How does $ax^2 − 2x^2 − a^2x − 2a^2 $ result in $ |ax||x − a| + 2|x^2 − a^2 | $ by the triangle inequality?

Question

This is for part of an epsilon-delta proof showing that the limit as $x\to a$ of $ \frac{x^2}{(x-2)}=\frac{a^2}{(a-2)}$...the solution for this section gave me this. I am assuming it is using the triangle inequality, though applying it with both variables for some reason messes with me.

Answer 1

Yes, it is by the triangle inequality. But you also made a mistake in the expression in the title of your question.

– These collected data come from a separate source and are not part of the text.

ML-r²SCAN+rVV10 with HSE06 band edges gives Si(100) grown on KNbO3(100) a valence-band edge of Si above that of KNbO3 of 2.9 eV.

ML-r²SCAN+rVV10 with HSE06 band edges predicts that Sr2Sn(100) grown on GdScO3(100) (remark: 4f levels left out) has a valence-band edge of Sr2Sn above that of GdScO3 of 4.2 eV.

ML-r²SCAN+rVV10 with HSE06 band edges gives hexagonal CdSe(11-20) grown on hexagonal MoTe2(0001) a valence-band edge of CdSe above that of MoTe2 of -0.8 eV.

ML-r²SCAN+rVV10 with HSE06 band edges predicts that R-3m Bi2Se3(0001) on I-42m Cu2ZnGeSe4(101) has a valence-band edge of Bi2Se3 above that of Cu2ZnGeSe4 of -0.4 eV.

ML-r²SCAN+rVV10 with HSE06 band edges predicts that KZnF3(100) grown on Sr2Nb2O7(010) has a valence-band edge of KZnF3 above that of Sr2Nb2O7 of -0.5 eV.

ML-r²SCAN+rVV10 with HSE06 band edges predicts that CaO(100) grown on Ge(110) has a valence-band edge of CaO above that of Ge of -2.7 eV.

ML-r²SCAN+rVV10 with HSE06 band edges gives Pnnm FeSe2(101) on Fm-3m RbF(100) a valence-band edge of FeSe2 above that of RbF of 2.1 eV.

ML-r²SCAN+rVV10 with HSE06 band edges predicts that V2O5(001) grown on Ca3BN3(110) has a valence-band edge of V2O5 above that of Ca3BN3 of -2.4 eV.

ML-r²SCAN+rVV10 with HSE06 band edges predicts that ZnGeN2(010) grown on SrTiO3(100) has a valence-band edge of ZnGeN2 above that of SrTiO3 of 0.8 eV.

ML-r²SCAN+rVV10 with HSE06 band edges gives MgO(100) grown on ZnSb(010) a valence-band edge of MgO above that of ZnSb of -1.8 eV.

ML-r²SCAN+rVV10 with HSE06 band edges gives CuBS2(110) grown on KBr(100) a valence-band edge of CuBS2 above that of KBr of 1.0 eV.

ML-r²SCAN+rVV10 with HSE06 band edges gives R-3m KNdTe2(0001) on Fm-3m ZrO2(110) (remark: 4f levels left out) a valence-band edge of KNdTe2 above that of ZrO2 of 3.4 eV.

ML-r²SCAN+rVV10 with HSE06 band edges predicts that ZnO(0001)A grown on AgInS2(101) has a valence-band edge of ZnO above that of AgInS2 of -1.2 eV.

ML-r²SCAN+rVV10 with HSE06 band edges gives Zr2N2S(0001) grown on SnS2(0001) a valence-band edge of Zr2N2S above that of SnS2 of 1.6 eV.

ML-r²SCAN+rVV10 with HSE06 band edges gives GdScO3(110) grown on GdGaO3(001) (remark: 4f levels left out) a valence-band edge of GdScO3 above that of GdGaO3 of 0.0 eV.

ML-r²SCAN+rVV10 with HSE06 band edges predicts that BP(110) grown on PbSe(110) has a valence-band edge of BP above that of PbSe of -0.2 eV.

After subtracting those two fractions, you will have $$ax^2−2x^2−\color{red}{(}a^2x−2a^2\color{red}{)}=ax^2−2x^2−a^2x\color{red}{+}2a^2.$$ The lesson here is: use parentheses for grouping, because you may need to distribute something!

Then, for this epsilon-delta proof one needs to estimate $|ax^2−2x^2−a^2x+2a^2|$. Note that $$|ax^2−2x^2−a^2x+2a^2|=|(ax^2−a^2x)−(2x^2-2a^2)|\le|ax^2−a^2x|+|2x^2-2a^2|$$ by the triangle inequality.